Like other tales of survival at sea — a robust literary tradition that includes classic books by Ernest Hemingway, Jack London, Joseph Conrad and Herman Melville — “All Is Lost” manifests a strong allegorical undercurrent. Nothing registers the fragility and contingency of the human presence in the universe quite as starkly as the sight of a small vessel adrift on an endless ocean, and few representations of heroism are as vivid as the spectacle of an individual fighting to master the caprices of wind and water.
But this is not — or not only — a parable of Man against Nature, ready-made for high school term paper analysis. The physical details that carry the story and make it suspenseful and absorbing are also vessels of specific meaning, and together they add up to a fable about the soul of man under global capitalism. Our man is a privileged consumer (just look at all the stuff he has on that boat) whose fate is set in motion by a box full of goods (children’s sneakers, as it happens) accidentally knocked out of circulation.
It is this catastrophe and the man’s desperate efforts to correct it that link “All Is Lost” with “Margin Call,” Mr. Chandor’s excellent first feature. That movie, about an office full of panicky investment bankers dealing with the unfolding financial crisis of 2008, is in many ways the opposite of “All Is Lost.” It takes place almost entirely indoors, and it’s pretty much all talk. But it is also very much concerned with how powerful men react when their sense of control is challenged, and with the vast, invisible system that sustains their illusions.
Our Man is a more complicated hero than he seems, and shades of ambiguity and implication filter in through the sharply defined, crisply composed images of his struggle. I’m reminded again of Conrad, and not only because “All Is Lost” is an appealing and exciting maritime adventure with one eye on the geopolitical state of the world.
Conrad once famously identified his goal as a writer as “to make you hear, to make you feel — it is, before all, to make you see.”
A good filmmaker will not take that for granted, even with the advantage of a visual medium, and Mr. Chandor more than fulfills Conrad’s criterion of artistic achievement: “If I succeed, you shall find there according to your deserts: encouragement, consolation, fear, charm — all you demand — and, perhaps, also that glimpse of truth for which you have forgotten to ask.”
“All Is Lost” is rated PG-13 (Parents strongly cautioned). Our Man swears twice.

→ DIRECTIONS FOR THIS TASK
Decide whether each of these statements agrees with the review of “All Is Lost”, answering yes or no and quoting the exact words that settle it. 1. The box that sets the man's fate in motion was full of children's sneakers. 2. “Margin Call” is set mostly outdoors. 3. “Margin Call” is Mr. Chandor's second feature.

→ DATASET SECTION
["Ga", 0.6581, 0.8284, 0.6195], ["Ga", 0.4949, 0.999, 0.6205], ["Ga", 0.6586, 0.3337, 0.6196], ["Ga", 0.8289, 0.6647, 0.6208], ["Ga", 0.8229, 0.1674, 0.6199], ["N", 0.1654, 0.6673, 0.6072], ["N", 0.3293, 0.0017, 0.6066], ["N", 0.1584, 0.162, 0.608], ["N", 0.3225, 0.4908, 0.6082], ["N", 0.4936, 0.8323, 0.6063], ["N", 0.4904, 0.3308, 0.607], ["N", 0.6621, 0.661, 0.6055], ["N", 0.8244, 0.0008, 0.6066], ["N", 0.6582, 0.1673, 0.6058], ["N", 0.831, 0.4999, 0.6072], ["N", 0.9959, 0.8348, 0.6074], ["N", 0.9947, 0.3344, 0.6087], ["Ga", 0.1669, 0.6665, 0.5638], ["Ga", 0.3334, 0.0011, 0.5636], ["Ga", 0.1657, 0.1665, 0.5646], ["Ga", 0.3312, 0.4978, 0.5647], ["Ga", 0.4992, 0.8333, 0.5635], ["Ga", 0.4983, 0.3331, 0.5638], ["Ga", 0.6661, 0.6654, 0.5632], ["Ga", 0.8324, 0.0002, 0.5636], ["Ga", 0.6656, 0.1666, 0.5632], ["Ga", 0.8336, 0.5004, 0.5639], ["Ga", 0.9993, 0.834, 0.564], ["Ga", 0.0006, 0.334, 0.5647], ["N", 0.0, 0.5, 0.5496], ["N", 0.1667, 0.8333, 0.5496], ["N", 0.0, 0.0, 0.5496], ["N", 0.1667, 0.3333, 0.5496], ["N", 0.3333, 0.6667, 0.5496], ["N", 0.3333, 0.1667, 0.5496], ["N", 0.5, 0.5, 0.5496], ["N", 0.6667, 0.8333, 0.5496], ["N", 0.5, 0.0, 0.5496], ["N", 0.6667, 0.3333, 0.5496], ["N", 0.8333, 0.6667, 0.5496], ["N", 0.8333, 0.1667, 0.5496], ["Ga", 0.0, 0.5, 0.5063], ["Ga", 0.1667, 0.8333, 0.5063], ["Ga", 0.0, 0.0, 0.5063], ["Ga", 0.1667, 0.3333, 0.5063], ["Ga", 0.3333, 0.6667, 0.5063], ["Ga", 0.3333, 0.1667, 0.5063], ["Ga", 0.5, 0.5, 0.5063], ["Ga", 0.6667, 0.8333, 0.5063], ["Ga", 0.5, 0.0, 0.5063], ["Ga", 0.6667, 0.3333, 0.5063], ["Ga", 0.8333, 0.6667, 0.5063], ["Ga", 0.8333, 0.1667, 0.5063], ["N", 0.1667, 0.6667, 0.4921], ["N", 0.3333, 1.0, 0.4921], ["N", 0.1667, 0.1667, 0.4921], ["N", 0.3333, 0.5, 0.4921], ["N", 0.5, 0.8333, 0.4921], ["N", 0.5, 0.3333, 0.4921], ["N", 0.6667, 0.6667, 0.4921], ["N", 0.8333, 1.0, 0.4921], ["N", 0.6667, 0.1667, 0.4921], ["N", 0.8333, 0.5, 0.4921], ["N", 0.0, 0.8333, 0.4921], ["N", 1.0, 0.3333, 0.4921], ["Ga", 0.1667, 0.6667, 0.4488], ["Ga", 0.3333, 1.0, 0.4488], ["Ga", 0.1667, 0.1667, 0.4488], ["Ga", 0.3333, 0.5, 0.4488], ["Ga", 0.5, 0.8333, 0.4488], ["Ga", 0.5, 0.3333, 0.4488], ["Ga", 0.6667, 0.6667, 0.4488], ["Ga", 0.8333, 1.0, 0.4488], ["Ga", 0.6667, 0.1667, 0.4488], ["Ga", 0.8333, 0.5, 0.4488], ["Ga", 0.0, 0.8333, 0.4488], ["Ga", 1.0, 0.3333, 0.4488], ["N", 0.0, 0.5, 0.4346], ["N", 0.1667, 0.8333, 0.4346], ["N", 0.0, 0.0, 0.4346], ["N", 0.1667, 0.3333, 0.4346], ["N", 0.3333, 0.6667, 0.4346], ["N", 0.3333, 0.1667, 0.4346], ["N", 0.5, 0.5, 0.4346], ["N", 0.6667, 0.8333, 0.4346], ["N", 0.5, 0.0, 0.4346], ["N", 0.6667, 0.3333, 0.4346], ["N", 0.8333, 0.6667, 0.4346], ["N", 0.8333, 0.1667, 0.4346], ["Ga", 0.0, 0.5, 0.3913], ["Ga", 0.1667, 0.8333, 0.3913], ["Ga", 0.0, 0.0, 0.3913], ["Ga", 0.1667, 0.3333, 0.3913], ["Ga", 0.3333, 0.6667, 0.3913], ["Ga", 0.3333, 0.1667, 0.3913], ["Ga", 0.5, 0.5, 0.3913], ["Ga", 0.6667, 0.8333, 0.3913], ["Ga", 0.5, 0.0, 0.3913], ["Ga", 0.6667, 0.3333, 0.3913], ["Ga", 0.8333, 0.6667, 0.3913], ["Ga", 0.8333, 0.1667, 0.3913], ["N", 0.1667, 0.6667, 0.3771], ["N", 0.3333, 1.0, 0.3771], ["N", 0.1667, 0.1667, 0.3771], ["N", 0.3333, 0.5, 0.3771], ["N", 0.5, 0.8333, 0.3771], ["N", 0.5, 0.3333, 0.3771], ["N", 0.6667, 0.6667, 0.3771], ["N", 0.8333, 1.0, 0.3771], ["N", 0.6667, 0.1667, 0.3771], ["N", 0.8333, 0.5, 0.3771], ["N", 0.0, 0.8333, 0.3771], ["N", 1.0, 0.3333, 0.3771], ["H", 0.3333, 1.0, 0.3545], ["H", 0.1667, 0.1667, 0.3545], ["H", 0.3333, 0.5, 0.3545], ["H", 0.5, 0.8333, 0.3545], ["H", 0.6667, 0.6667, 0.3545], ["H", 0.6667, 0.1667, 0.3545], ["H", 0.8333, 0.5, 0.3545], ["H", 0.0, 0.8333, 0.3545], ["H", 1.0, 0.3333, 0.3545], ["Ga", 0.0056, 0.5009, 1.0], ["Ga", 0.1728, 0.832, 0.0013], ["Ga", 0.006, 0.0037, 0.0006], ["Ga", 0.1737, 0.3344, 1.0], ["Ga", 0.341, 0.6697, 0.0016], ["Ga", 0.347, 0.1703, 0.9968], ["Ga", 0.507, 0.5017, 0.0024], ["Ga", 0.6719, 0.8368, 0.0002], ["Ga", 0.5053, 0.0027, 0.0014], ["Ga", 0.6785, 0.3368, 0.9972], ["Ga", 0.8334, 0.6661, 0.0001], ["Ga", 0.8394, 0.1687, 0.0], ["N", 0.1706, 0.6639, 0.015], ["N", 0.3383, 0.0028, 0.0145], ["N", 0.1766, 0.1672, 0.0131], ["N", 0.3389, 0.5015, 0.0147], ["N", 0.509, 0.8393, 0.0152], ["N", 0.5113, 0.3358, 0.014], ["N", 0.6711, 0.6714, 0.0149], ["N", 0.8391, 0.0033, 0.014], ["N", 0.6736, 0.1688, 0.0142], ["N", 0.8384, 0.5026, 0.0138], ["N", 0.0027, 0.8339, 0.0138], ["N", 0.0064, 0.333, 0.0141], ["Ga", 0.1666, 0.6658, 0.0578], ["Ga", 0.334, 0.0013, 0.0573], ["Ga", 0.169, 0.1669, 0.0567], ["Ga", 0.3336, 0.5, 0.0577], ["Ga", 0.5015, 0.8346, 0.0579], ["Ga", 0.5016, 0.3327, 0.057], ["Ga", 0.6674, 0.6675, 0.0578], ["Ga", 0.8338, 0.0007, 0.0574], ["Ga", 0.6676, 0.1674, 0.0572], ["Ga", 0.8332, 0.4997, 0.057], ["Ga", 0.0001, 0.8332, 0.0572], ["Ga", 0.001, 0.3333, 0.0573], ["N", 0.0, 0.5, 0.0717], ["N", 0.1667, 0.8333, 0.0717], ["N", 0.0, 0.0, 0.0717], ["N", 0.1667, 0.3333, 0.0717], ["N", 0.3333, 0.6667, 0.0717], ["N", 0.3333, 0.1667, 0.0717], ["N", 0.5, 0.5, 0.0717], ["N", 0.6667, 0.8333, 0.0717], ["N", 0.5, 0.0, 0.0717], ["N", 0.6667, 0.3333, 0.0717], ["N", 0.8333, 0.6667, 0.0717], ["N", 0.8333, 0.1667, 0.0717], ["Ga", 0.0, 0.5, 0.115], ["Ga", 0.1667, 0.8333, 0.115], ["Ga", 0.0, 0.0, 0.115], ["Ga", 0.1667, 0.3333, 0.115], ["Ga", 0.3333, 0.6667, 0.115], ["Ga", 0.3333, 0.1667, 0.115], ["Ga", 0.5, 0.5, 0.115], ["Ga", 0.6667, 0.8333, 0.115], ["Ga", 0.5, 0.0, 0.115], ["Ga", 0.6667, 0.3333, 0.115], ["Ga", 0.8333, 0.6667, 0.115], ["Ga", 0.8333, 0.1667, 0.115], ["N", 0.1667, 0.6667, 0.1292], ["N", 0.3333, 1.0, 0.1292], ["N", 0.1667, 0.1667, 0.1292], ["N", 0.3333, 0.5, 0.1292], ["N", 0.5, 0.8333, 0.1292], ["N", 0.5, 0.3333, 0.1292], ["N", 0.6667, 0.6667, 0.1292], ["N", 0.8333, 1.0, 0.1292], ["N", 0.6667, 0.1667, 0.1292], ["N", 0.8333, 0.5, 0.1292], ["N", 0.0, 0.8333, 0.1292], ["N", 1.0, 0.3333, 0.1292], ["Ga", 0.1667, 0.6667, 0.1725], ["Ga", 0.3333, 1.0, 0.1725], ["Ga", 0.1667, 0.1667, 0.1725], ["Ga", 0.3333, 0.5, 0.1725], ["Ga", 0.5, 0.8333, 0.1725], ["Ga", 0.5, 0.3333, 0.1725], ["Ga", 0.6667, 0.6667, 0.1725], ["Ga", 0.8333, 1.0, 0.1725], ["Ga", 0.6667, 0.1667, 0.1725], ["Ga", 0.8333, 0.5, 0.1725], ["Ga", 0.0, 0.8333, 0.1725], ["Ga", 1.0, 0.3333, 0.1725], ["N", 0.0, 0.5, 0.1867], ["N", 0.1667, 0.8333, 0.1867], ["N", 0.0, 0.0, 0.1867], ["N", 0.1667, 0.3333, 0.1867], ["N", 0.3333, 0.6667, 0.1867], ["N", 0.3333, 0.1667, 0.1867], ["N", 0.5, 0.5, 0.1867], ["N", 0.6667, 0.8333, 0.1867], ["N", 0.5, 0.0, 0.1867], ["N", 0.6667, 0.3333, 0.1867], ["N", 0.8333, 0.6667, 0.1867], ["N", 0.8333, 0.1667, 0.1867], ["Ga", 0.0, 0.5, 0.2301], ["Ga", 0.1667, 0.8333, 0.2301], ["Ga", 0.0, 0.0, 0.2301], ["Ga", 0.1667, 0.3333, 0.2301], ["Ga", 0.3333, 0.6667, 0.2301], ["Ga", 0.3333, 0.1667, 0.2301], ["Ga", 0.5, 0.5, 0.2301], ["Ga", 0.6667, 0.8333, 0.2301], ["Ga", 0.5, 0.0, 0.2301], ["Ga", 0.6667, 0.3333, 0.2301], ["Ga", 0.8333, 0.6667, 0.2301], ["Ga", 0.8333, 0.1667, 0.2301], ["N", 0.1667, 0.6667, 0.2442], ["N", 0.3333, 1.0, 0.2442], ["N", 0.1667, 0.1667, 0.2442], ["N", 0.3333, 0.5, 0.2442], ["N", 0.5, 0.8333, 0.2442], ["N", 0.5, 0.3333, 0.2442], ["N", 0.6667, 0.6667, 0.2442], ["N", 0.8333, 1.0, 0.2442], ["N", 0.6667, 0.1667, 0.2442], ["N", 0.8333, 0.5, 0.2442], ["N", 0.0, 0.8333, 0.2442], ["N", 1.0, 0.3333, 0.2442], ["H", 0.3333, 1.0, 0.2668], ["H", 0.1667, 0.1667, 0.2668], ["H", 0.3333, 0.5, 0.2668], ["H", 0.5, 0.8333, 0.2668], ["H", 0.6667, 0.6667, 0.2668], ["H", 0.6667, 0.1667, 0.2668], ["H", 0.8333, 0.5, 0.2668], ["H", 0.0, 0.8333, 0.2668], ["H", 1.0, 0.3333, 0.2668], ["N", 0.1056, 0.2522, 0.6657], ["O", 0.2921, 0.9474, 0.7087], ["O", 0.4995, 0.3193, 0.8416], ["O", 0.3269, 0.5113, 0.7594], ["O", 0.8545, 0.1776, 0.9572], ["O", 0.8522, 0.6358, 0.7778], ["Si", 0.2146, 0.216, 0.6845], ["O", 0.2516, 0.0007, 0.8482], ["N", 0.9288, 0.3489, 0.9081], ["O", 0.9894, 0.9921, 0.9591], ["Si", 0.9487, 0.229, 0.8883], ["N", 0.8814, 0.908, 0.8005], ["Zr", 0.3818, 0.6011, 0.8001], ["O", 0.4965, 0.6782, 0.7089], ["O", 0.1607, 0.9806, 0.9119], ["Zr", 0.6406, 0.8315, 0.7326], ["Si", 0.4892, 0.6517, 0.6737], ["O", 0.9214, 0.9688, 0.6617], ["Si", 0.8614, 0.3261, 0.9443], ["Zr", 0.8892, 0.5423, 0.816], ["Zr", 0.0182, 0.8342, 0.9401], ["O", 0.4413, 0.1937, 0.7317], ["O", 0.0312, 0.3047, 0.8573], ["O", 0.0372, 0.5451, 0.7851], ["O", 0.2388, 0.627, 0.9132], ["O", 0.3527, 0.6556, 0.6612], ["O", 0.6877, 0.479, 0.7128], ["N", 0.9423, 0.5506, 0.7195], ["O", 0.6328, 0.0578, 0.7931], ["Zr", 0.3018, 0.8481, 0.8432], ["O", 0.3407, 0.2887, 0.8924], ["N", 0.1736, 0.8195, 0.9602], ["N", 0.3197, 0.152, 0.6669], ["O", 0.2139, 0.6474, 0.8573], ["O", 0.7416, 0.3477, 0.823], ["O", 0.8406, 0.0335, 0.7441], ["Zr", 0.3564, 0.3525, 0.9378], ["Si", 0.0953, 0.2772, 0.8263], ["Zr", 0.3728, 0.2977, 0.8032], ["O", 0.9121, 0.3046, 0.7066], ["N", 0.4051, 0.2074, 0.9553], ["O", 0.2, 0.6627, 0.7357], ["Si", 0.6416, 0.0903, 0.6816], ["O", 0.3777, 0.7115, 0.9629], ["Zr", 0.1601, 0.7549, 0.7735], ["O", 0.447, 0.5808, 0.8498], ["O", 0.6833, 0.5611, 0.8945], ["O", 0.8078, 0.8149, 0.7081], ["Zr", 0.0569, 0.5565, 0.8923], ["Zr", 0.1265, 0.7108, 0.7011], ["O", 0.7005, 0.0005, 0.699], ["Si", 0.576, 0.2359, 0.8255], ["Zr", 0.7154, 0.7036, 0.7955], ["Zr", 0.4024, 0.6891, 0.8829], ["O", 0.4544, 0.5503, 0.9084], ["N", 0.4876, 0.0165, 0.6628], ["Si", 0.536, 0.174, 0.9442], ["N", 0.5918, 0.8039, 0.7831], ["Si", 0.5108, 0.8996, 0.7823], ["O", 0.5634, 0.8409, 0.907], ["N", 0.3459, 0.7997, 0.7957], ["Zr", 0.6546, 0.6749, 0.933], ["Zr", 0.8197, 0.043, 0.7869], ["O", 0.9394, 0.5709, 0.8583], ["Zr", 0.3324, 0.8229, 0.938], ["Zr", 0.826, 0.4094, 0.687], ["Zr", 0.577, 0.0141, 0.8822], ["Zr", 0.5037, 0.461, 0.8721], ["Zr", 0.9338, 0.1393, 0.6991], ["N", 0.1734, 0.1769, 0.8289], ["O", 0.9957, 0.6891, 0.9071], ["O", 0.5199, 0.5128, 0.9612], ["O", 0.2022, 0.3319, 0.9599], ["O", 0.6521, 0.3616, 0.6597], ["O", 0.4871, 0.503, 0.6633], ["O", 0.4932, 0.0159, 0.9594], ["N", 0.6445, 0.7826, 0.6598], ["O", 0.5172, 0.9469, 0.7469], ["O", 0.5051, 0.5111, 0.7989], ["Si", 0.2608, 0.3652, 0.7411], ["O", 0.8185, 0.6778, 0.959], ["O", 0.2611, 0.2436, 0.7635], ["O", 0.7843, 0.1806, 0.6603], ["O", 0.9697, 0.223, 0.8023], ["O", 0.2217, 0.4256, 0.8145], ["O", 0.1042, 0.0908, 0.7087], ["O", 0.0024, 0.5384, 0.663], ["O", 0.5404, 0.1021, 0.8458], ["O", 0.5504, 0.1429, 0.9095], ["O", 0.6919, 0.8475, 0.9586], ["O", 0.1982, 0.854, 0.6604], ["Zr", 0.9944, 0.4257, 0.7463], ["O", 0.7967, 0.3055, 0.7595], ["Zr", 0.8384, 0.6643, 0.733], ["Zr", 0.8462, 0.9966, 0.9297], ["N", 0.6988, 0.3039, 0.9554], ["O", 0.489, 0.8455, 0.8496], ["O", 0.1949, 0.9665, 0.777], ["O", 0.9803, 0.4673, 0.9602], ["O", 0.3575, 0.8766, 0.8904], ["Zr", 0.177, 0.0909, 0.8789], ["Si", 0.3321, 0.9996, 0.6744], ["Si", 0.8017, 0.8111, 0.6721], ["O", 0.7922, 0.0875, 0.8874], ["O", 0.0338, 0.1537, 0.9018], ["O", 0.6797, 0.6807, 0.751], ["O", 0.99, 0.9076, 0.8584], ["N", 0.3292, 0.3416, 0.7089], ["N", 0.4955, 0.2114, 0.7914], ["Zr", 0.0753, 0.9546, 0.8171], ["O", 0.7679, 0.6332, 0.8337], ["N", 0.8387, 0.831, 0.9102], ["Zr", 0.2318, 0.0595, 0.7378], ["O", 0.6418, 0.2064, 0.7047], ["Zr", 0.8706, 0.7123, 0.8755], ["Zr", 0.5957, 0.1714, 0.7553], ["Zr", 0.5116, 0.3404, 0.6951], ["O", 0.8433, 0.6948, 0.6618], ["O", 0.0957, 0.3138, 0.7362], ["O", 0.0591, 0.8103, 0.7322], ["O", 0.0913, 0.7681, 0.8162]]}, "definitions": "The barrier for holes is the channel's valence edge less the insulator's, and that for electrons is the insulator's conduction edge less the channel's. By our own rule, the glass's valence edge passes over one filled level for every 20 anions, which in oxides usually puts it 0.2 to 0.7 eV under the highest, and with nitrogen can put it further. Its conduction edge passes over up to as many empty levels that are spread over fewer than ten atoms.", "run_times": ["r²SCAN and HSE06 on the channel's crystal (4 atoms): 11 s on 16 vCPUs (Intel Xeon).", "melt, quench and vibrations of the glass with PET-MAD, 6 runs (104 atoms): 2,156 to 2,627 s each on 4 vCPUs (AMD EPYC).", "r²SCAN relaxation of the glass in the DFT code, 6 runs (104 atoms): 199 to 451 s each on 16 vCPUs (AMD EPYC, Intel Xeon).", "levels of the glass in the DFT code, once with HSE06 and twice with dielectric-dependent PBE0, 6 runs (104 atoms): 193 to 361 s each on 16 vCPUs (AMD EPYC, Intel Xeon).", "melt and quench of the insulator on the channel with PET-MAD, 10 runs (289 atoms): 654 to 1,839 s each on 16 vCPUs (AMD EPYC, Intel Xeon).", "r²SCAN relaxation of the stack in the DFT code, 10 runs (379 atoms): 376 to 595 s each on 16 vCPUs (AMD EPYC, Intel Xeon)."]}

→ RESPONSE TO THIS TASK
1. Yes: “a box full of goods (children’s sneakers, as it happens)”.
2. No: “It takes place almost entirely indoors”.
3. No: “Mr. Chandor’s excellent first feature”.